Enforce policies at admission time:

apiVersion: admissionregistration.k8s.io/v1
kind: ValidatingWebhookConfiguration
metadata:
  name: security-validation
webhooks:
  - name: validate.security.example.com
    clientConfig:
      service:
        name: security-validator
        namespace: security
        path: /validate
    rules:
      - operations: ["CREATE", "UPDATE"]
        apiGroups: [""]
        apiVersions: ["v1"]
        resources: ["pods"]
    admissionReviewVersions: ["v1"]
    sideEffects: None

Webhook server:

func (v *Validator) validatePod(pod *corev1.Pod) error {
    // Reject privileged containers
    for _, container := range pod.Spec.Containers {
        if container.SecurityContext != nil &&
           container.SecurityContext.Privileged != nil &&
           *container.SecurityContext.Privileged {
            return fmt.Errorf("privileged containers not allowed")
        }

        // Require non-root
        if container.SecurityContext == nil ||
           container.SecurityContext.RunAsNonRoot == nil ||
           !*container.SecurityContext.RunAsNonRoot {
            return fmt.Errorf("containers must run as non-root")
        }

        // Check image registry
        if !strings.HasPrefix(container.Image, "registry.example.com/") {
            return fmt.Errorf("images must come from approved registry")
        }
    }

    return nil
}

Security Best Practices Checklist

Conclusion

Container security requires defense in depth.

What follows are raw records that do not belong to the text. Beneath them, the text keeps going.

Calculated properties

| Crystal | Symmetry | System | Method | Remark | Result |
|---|---|---|---|---|---|
| reaction Ru(Me-amd)2(CO)* → Ru(Me-amd)2* + CO* on Ru/Si-terminated CsCl-type RuSi(110) | - | Me-amd: N,N'-dimethylacetamidinate | rev-vdW-DF2 | - | dTS(Ru-C), breaking bond 2.03 Å; magnitude of the TS imaginary frequency with the slab atoms held fixed 390 cm⁻¹; Q_ads^TS (Bader, net) -1.07 e; ZPE correction to the forward barrier -0.07 eV |
| SiH₂CH₃* → CH₃* + SiH₂* on the Si-terminated (10-11) surface of hexagonal MoSi₂ | - | - | optB88-vdW//rev-vdW-DF2 | the same calculation in rev-vdW-DF2 missed its lab check; the barrier may be far too high, as the path may not begin at the reactant's lowest pose | ETS − EIS, with the adsorbed reactant as initial state 0.87 eV |
| TiO₂(101) (anatase, clean surface) | - | ordered monolayer of the phosphonic acid C12H27O3P (R-PO(OH)2 → RPO3H* + H*, R = dodecyl, H* on a surface anion) | rev-vdW-DF2 | this kind of calculation missed its lab check; at one density or more, protons moved, so the layer isn't quite the equation's product | most stable coverage by energy per molecule (among 2.58, 3.45 and 5.17) 2.58 molecules/nm² |
| Ru(0001) (clean surface) | - | bis(2,4-dimethylpentadienyl)ruthenium adsorbed on a full inhibitor layer of butanethiol (bound by BuSH → C4H9S* + ½ H2; 5.7 per nm²), supercell area of 1.57 nm² | rev-vdW-DF2//r²SCAN+rVV10 | not checked against measurements | molecular E_ads, negative for exothermic adsorption -0.48 eV |
| selenium–strontium neutral-atom pair in isolation | - | lowest electronic state found, head-on collision, vs. center-of-mass energy | scalar-relativistic CCSD(T) | not checked against measurements | internuclear separation at closest approach for E = 1 eV 2.015 Å; internuclear separation at closest approach for E = 3 eV 1.921 Å; internuclear separation at closest approach for E = 10 eV 1.723 Å; internuclear separation at closest approach for E = 100 eV 1.136 Å; internuclear separation at closest approach for E = 300 eV 0.862 Å; internuclear separation at closest approach for E = 1000 eV 0.621 Å |
| wurtzite AlN(0001) thin film sandwiched between WSi₂(110) electrodes under short-circuit conditions | - | 8 cation planes thick, tetragonal WSi2 strained to fit the film, abrupt single-domain model, at the interface that the polarization points away from | r²SCAN+rVV10 | not checked against measurements; an electrode reconstructed | N_contacts/A for N(film)–Si(electrode) 5.3 per nm²; minimum distance between N in the film and Si in the electrode 1.77 Å; ⟨d⟩ of N(film)–Si(electrode) contacts 1.82 Å; N_contacts/A for N(film)–W(electrode) 6.7 per nm²; minimum distance between N in the film and W in the electrode 2.32 Å; ⟨d⟩ of N(film)–W(electrode) contacts 2.44 Å |
| zinc orthostannate | P4₁22, tetragonal | Na at an interstitial site (Naᵢ), chemical potentials referenced to the elemental phases | rev-vdW-DF2 with HSE06 band edges | a lower state may be missing; not checked against measurements | defect formation energy with EF halfway between the VBM and CBM -0.60 eV; lowest-formation-energy charge state at midgap 1 e |
| Mo(HI)(NH)* → Mo(NH)* + HI* on the Mo/N-terminated β-Mo₂N(001) surface | - | - | harmonic transition-state theory on RPBE//rev-vdW-DF2 | the program warned about an electronic state | 300 °C reverse rate constant per site at unit coverages, log10(k/s⁻¹) 11.7 |
| Al substituting for Ni at the metastable form of the coincidence interface of NiAl(110) with N-terminated wurtzite AlN(000-1) | - | substituting on the most compressed Ni site, one antisite atom per 0.93 nm², matched at 8:11 surface cells, rotated by 12.4°, AlN strained by 3.7% and -2.7% | DFT (r2SCAN) | not checked against measurements; an idealized interface, with no sites tried inside the AlN; the clean interface may be only metastable | segregation energy relative to a substitutional site in bulk NiAl (negative = favorable segregation) -0.21 eV |
| a free-standing (011) film of 8 cation layers cut from polar orthorhombic (Pca21) ZrO2 | - | polar axis c, at +1.5% biaxial strain, with 1 × (OH⁻ added on the positive face and H⁺ added on the negative face) per 39 Å² cell | r²SCAN+rVV10 | not checked against measurements | mean metal–ligand bond distance ⟨d⟩ in metal layer 1 numbered from the positive polar face 2.098 Å; mean metal–ligand bond distance ⟨d⟩ in metal layer 2 numbered from the positive polar face 2.155 Å; mean metal–ligand bond distance ⟨d⟩ in metal layer 3 numbered from the positive polar face 2.159 Å; mean metal–ligand bond distance ⟨d⟩ in metal layer 4 numbered from the positive polar face 2.156 Å; mean metal–ligand bond distance ⟨d⟩ in metal layer 5 numbered from the positive polar face 2.153 Å; mean metal–ligand bond distance ⟨d⟩ in metal layer 6 numbered from the positive polar face 2.151 Å |
| substitutional Zn on one Si site 0.4 Å below the Si-terminated NbSi₂(10-12) surface | - | - | BEEF-vdW on rescaled rev-vdW-DF2 geometries | the same calculation in rev-vdW-DF2 missed its lab check on pure metals | substitution energy of Zn for Si relative to bulk Zn and bulk Si 0.62 eV; segregation energy ΔE_seg referenced to a like site 4.1 Å beneath the surface (negative values favour this site) -0.58 eV |
| HfO₂/Si(001) stack | - | O atom (bonded to 2 Si at 1.59 to 1.67 Å with an angle of 144°; 1.6 Å from the defect's centre; 0.2 Å into the Si from the interface) at a Si dangling bond (backed by two Si and one O) (charge +1; 1.1 Å into the Si from the interface) in a stack | r²SCAN ΔSCF on HSE06 geometries | atoms' shifts narrowly missed their lab check; one small model of the interface; includes this model's interface dipole | O 1s CLS vs. mean BE inside defect-free a-HfO₂ 1.28 eV |
| an O vacancy in amorphous Ga-Zn oxide (Ga:Zn = 1:2) | - | 156-atom sample no. 3 | r²SCAN + transition-state theory | a learned potential made the glass; not checked against measurements; corrected for the glass's own relaxation | Arrhenius activation energy of the defect diffusivity (q = +2, 100–400 °C) 1.21 eV; log10 of the diffusion prefactor in cm²/s (charge +2, 100 to 400 °C) -1.4 |
| the aqueous equilibrium [Co(C2H7NO)(H2O)4]²⁺ + C2H7NO ⇌ [Co(C2H7NO)2(H2O)2]²⁺ + 2 H2O | - | ligand, in any protonation state: ethanolamine | ωB97M-V/SMD//B3LYP-D4 with 12 explicit outer waters | this method missed its lab check; the method's mean absolute error on like measurements is 1.8 log units | log10 of the stability constant at 25 °C 5.2; standard reaction free energy ΔG° at 25 °C -29.9 kJ mol⁻¹ |
| gas-phase abstraction Ni(dmap)2 + OH → Ni(CH3N(CH3)CHCH(CH3)O)(dmap) + H2O | - | dmap: 1-dimethylamino-2-propoxide | PW6B95-D3(BJ)//ωB97X-D3(BJ) (ωB97X-V for some structures) | the same calculation in ωB97M-V missed its lab check on transition metals' reaction enthalpies; spin-contaminated | ΔH of reaction at 298 K -114.2 kJ mol⁻¹ |
| gas-phase reaction ZnH(NEt2) → ZnH(NHEt) + C2H4 | - | - | ωB97M-V//PBE0-D3(BJ) | not checked against measurements | ΔH‡ (298 K), one step 272.1 kJ mol⁻¹; one-step activation free energy at 298 K and 1 bar 270 kJ mol⁻¹; one-step activation free energy at 500 K and 1 bar 268 kJ mol⁻¹; one-step activation free energy at 700 K and 1 bar 266 kJ mol⁻¹ |
| perovskite modification of LaErO₃ | - | equilibrium Pnma lattice, pseudocubic axes a, b, c from shortest to longest | r²SCAN+rVV10 | this method missed its lab check | ω_soft (E ∥ a) 126 cm⁻¹; frequency of the soft mode polarized along b 126 cm⁻¹; wavenumber of the soft transverse optical phonon polarised along c 77 cm⁻¹; fractional soft-mode contribution to ε_ion along a 0.22; fractional soft-mode contribution to ε_ion along b 0.22; soft-mode fraction of the ionic dielectric constant along c 0.60 |
| M-phase (P21/c) Hf₀.₅Zr₀.₅O₂ (001) film with 6 layers of metal ions and vacuum on both sides | - | alternating Hf and Zr planes, 1 NH₃ adsorbed per 27 Å² cell on each surface | r²SCAN+rVV10 | not checked against measurements; sensitive to the arrangement of H | average cation Bader charge in cation layer 1 (counted from the surface with the higher vacuum level) 2.62 e; average cation Bader charge in cation layer 2 (counted from the surface with the higher vacuum level) 2.66 e; average cation Bader charge in cation layer 3 (counted from the surface with the higher vacuum level) 2.66 e; average cation Bader charge in cation layer 4 (counted from the surface with the higher vacuum level) 2.66 e; average cation Bader charge in cation layer 5 (counted from the surface with the higher vacuum level) 2.66 e; average cation Bader charge in cation layer 6 (counted from the surface with the higher vacuum level) 2.61 e |
| aqueous [ScCl(OH)(H₂O)₄]⁺ ion | - | singlet octahedral complex | ωB97M-V/SMD//B3LYP-D4 with no outer waters | - | Sc–Cl Wiberg BO 0.74; scandium–hydroxo Wiberg bond order (WBO) 0.90; smallest Sc–O(water) Wiberg bond index (WBI) 0.28; maximum Sc–OH₂ Wiberg bond index 0.35 |
| beryllium telluride | F-43m, cubic | slip by 1/2[1-10] on (111), cut through the narrowly spaced double layer, i.e. the glide set | LDA on r²SCAN geometries | not checked against measurements | γus (normal and lateral relaxation) 962 mJ/m² |
| gaseous RhF3⁻ | - | doublet, anion of: rhodium trifluoride | ωB97X-D3(BJ) | a ground state's spin is unsure | harmonic vibrational wavenumber (mode 1 of 6, in increasing order) 105 cm⁻¹; harmonic vibrational wavenumber (mode 2 of 6, in increasing order) 157 cm⁻¹; harmonic vibrational wavenumber (mode 3 of 6, in increasing order) 215 cm⁻¹; harmonic vibrational wavenumber (mode 4 of 6, in increasing order) 498 cm⁻¹; harmonic vibrational wavenumber (mode 5 of 6, in increasing order) 549 cm⁻¹; harmonic vibrational wavenumber (mode 6 of 6, in increasing order) 555 cm⁻¹ |
| first transition state (TS1) along the pathway by which HCl breaks the Si–O bond of Si(OH)₃-OSiH₃ (a cluster representing SiO₂) in water | - | 3 further explicit waters, etchant at 1 mol/L, its parts already together, associative path; at this point: Si-Cl forms and 2 H transfers | ωB97M-V/SMD//B3LYP-D4 | - | Si-O Wiberg bond order (bond to the leaving group) 0.44; charge of the central Si in Knizia's intrinsic atomic orbital scheme 1.77 e; IAO charge q(O) of the leaving atom -0.88 e; WBI of the forming Si–Cl bond 0.56 |
| layered hexagonal Al₀.₆₇Sc₀.₃₃N doped with 8.33 cat% Ga, held flat | - | epitaxially strained to the (0001) plane of the wurtzite phase at -3% biaxial strain, single Al₂₈Sc₁₆Ga₄N₄₈ SQS | DFT (PBEsol) | not checked against measurements | energy above the wurtzite film 434.5 meV per formula unit |
| gaseous SiMeI2⁻ | - | singlet, anion of: diiodo(methyl)silicon | ωB97X-D3(BJ) | - | Hirshfeld charge q(Si) -0.08 e; Hirshfeld charge on the CH₃ ligand -0.23 e; Hirshfeld atomic charge of each I -0.34 e |
| an intermediate of the gas-phase ligand exchange HfF4 + AlCl3 → HfClF3 + AlCl2F | - | singlet, with both the old and the new bonds | ωB97X-D3(BJ) | - | r(Al–F) for the bond made in the reaction 1.76 Å; Mayer bond index of the Al-F bond that the reaction creates 0.69 |
| bare TiN (100) substrate | - | C atom (bonded to 3 H and N; one of 6 alike) of intact adsorbed SiH(NMe2)3, coverage 0.86 × 10¹⁴ cm⁻² | r²SCAN+rVV10 | - | smallest bonded C–H distance 1.09 Å; longest C–H bond length 1.10 Å; length of the C–N bond 1.47 Å; Δz above the uppermost heavy atom of the adsorbate-free surface 2.9 Å |
| non-crystalline In₂O₃ | - | O atom (neighbours In at 2.08 Å (which has 5 O), In at 2.20 Å (6 O), In at 2.29 Å (5 O), In at 2.33 Å (6 O)), defect-free quenched model 1 in its rearranged, lower-energy state, convolved with a 1 eV broadening function, energy axis calibrated on the observed ZnO peak | r²SCAN with a full core hole | not checked against measurements; a learned potential made the glass | O K-edge absorption cross section at the 1st of 3 peaks 1.28 Mb; O K-edge absorption cross section at the 2nd of 3 peaks 0.72 Mb; maximum cross-section of the 3rd of 3 peaks in the O K-edge absorption spectrum 0.34 Mb |
| substitutional N on the O site in amorphous In-Ga-O (In:Ga = 1:1) | - | charge -1, as a nitride ion, with N bonded to Ga at 1.94 Å, Ga at 1.95 Å, Ga at 2.09 Å, In at 2.21 Å | DFT (r2SCAN) | a learned potential made the glass | highest harmonic vibrational frequency of the defect atoms (host fixed) 635 cm⁻¹; Bader charge q_Bader of that N -1.57 e |
| non-crystalline HfO₂ with 6.7 surface OH groups per square nanometer | - | methoxo(methyl)bis(methylcyclopentadienyl)hafnium adsorbed on a full inhibitor layer of (dimethylamino)trimethylsilane (bound by SiMe3(NMe2) + H* → SiC3H9* + C2H7N; 2.5 per nm²), surface cell area 1.19 nm², p = 10 Pa | transition-state theory on rev-vdW-DF2//r²SCAN+rVV10 | not checked against measurements; one patch of a glass that a learned potential made; with estimated vibrations | log10 θ_mol,eq (fractional, non-reactive) at 250 °C -9.3 |
| non-crystalline SiO₂ with 4.1 surface OH groups per square nanometer | - | MoCl5 adsorbed on a full inhibitor layer of methanesulfonic acid (bound by MeSO3H + OH* → CH3SO3* + H2O; 3.4 per nm²), less one molecule per cell,, supercell area of 1.45 nm² | optB88-vdW//r²SCAN+rVV10 | not checked against measurements; one patch of a glass that a learned potential made; the slab has a lower form | molecular E_ads, negative for exothermic adsorption -1.04 eV |
| splitting of surface-bound H₂O into surface-bound OH and H on the Al/Ni-terminated (110) face of NiAl already carrying 10.7 adsorbed oxygen atoms per square nanometer | - | A = 0.94 nm² | optB88-vdW//rev-vdW-DF2 | the same calculation in rev-vdW-DF2 missed its lab check on clean surfaces' barriers; the surface itself rearranges; the barrier may be too high, as the path starts above the reactants' lowest state | ETS − EIS, with the adsorbed reactant as initial state 1.14 eV |
| non-crystalline InGaZnO₄ | - | O atom (bonded to 1 In and 3 Zn; 2.68 Å from the defect) at an O vacancy (charge 0; the missing O was bonded to 1 In and 3 Zn; nearest metals Zn at 1.6 Å, In at 1.7 Å, Zn at 1.8 Å, Zn at 2.8 Å and Zn at 3.3 Å) | LAK on r²SCAN geometries | such values missed their lab check; a learned potential made the glass; includes a lasting rearrangement of the glass | nuclear quadrupole coupling constant C_Q of ¹⁷O 3.39 MHz |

No single measure is sufficient—you need multiple layers:

Build time: Scan images, minimize base images, no secrets
Deploy time: Enforce security policies with admission controllers
Runtime: Monitor with Falco, enforce network policies, use seccomp/AppArmor
Always: Run as non-root, drop capabilities, use read-only filesystems

Start with the basics (non-root, capabilities, resource limits) and progressively add more sophisticated controls (seccomp, AppArmor, runtime security). The goal is to make exploitation difficult even if an attacker compromises a container.

Security is not a checkbox—it’s a continuous process of hardening, monitoring, and responding to threats.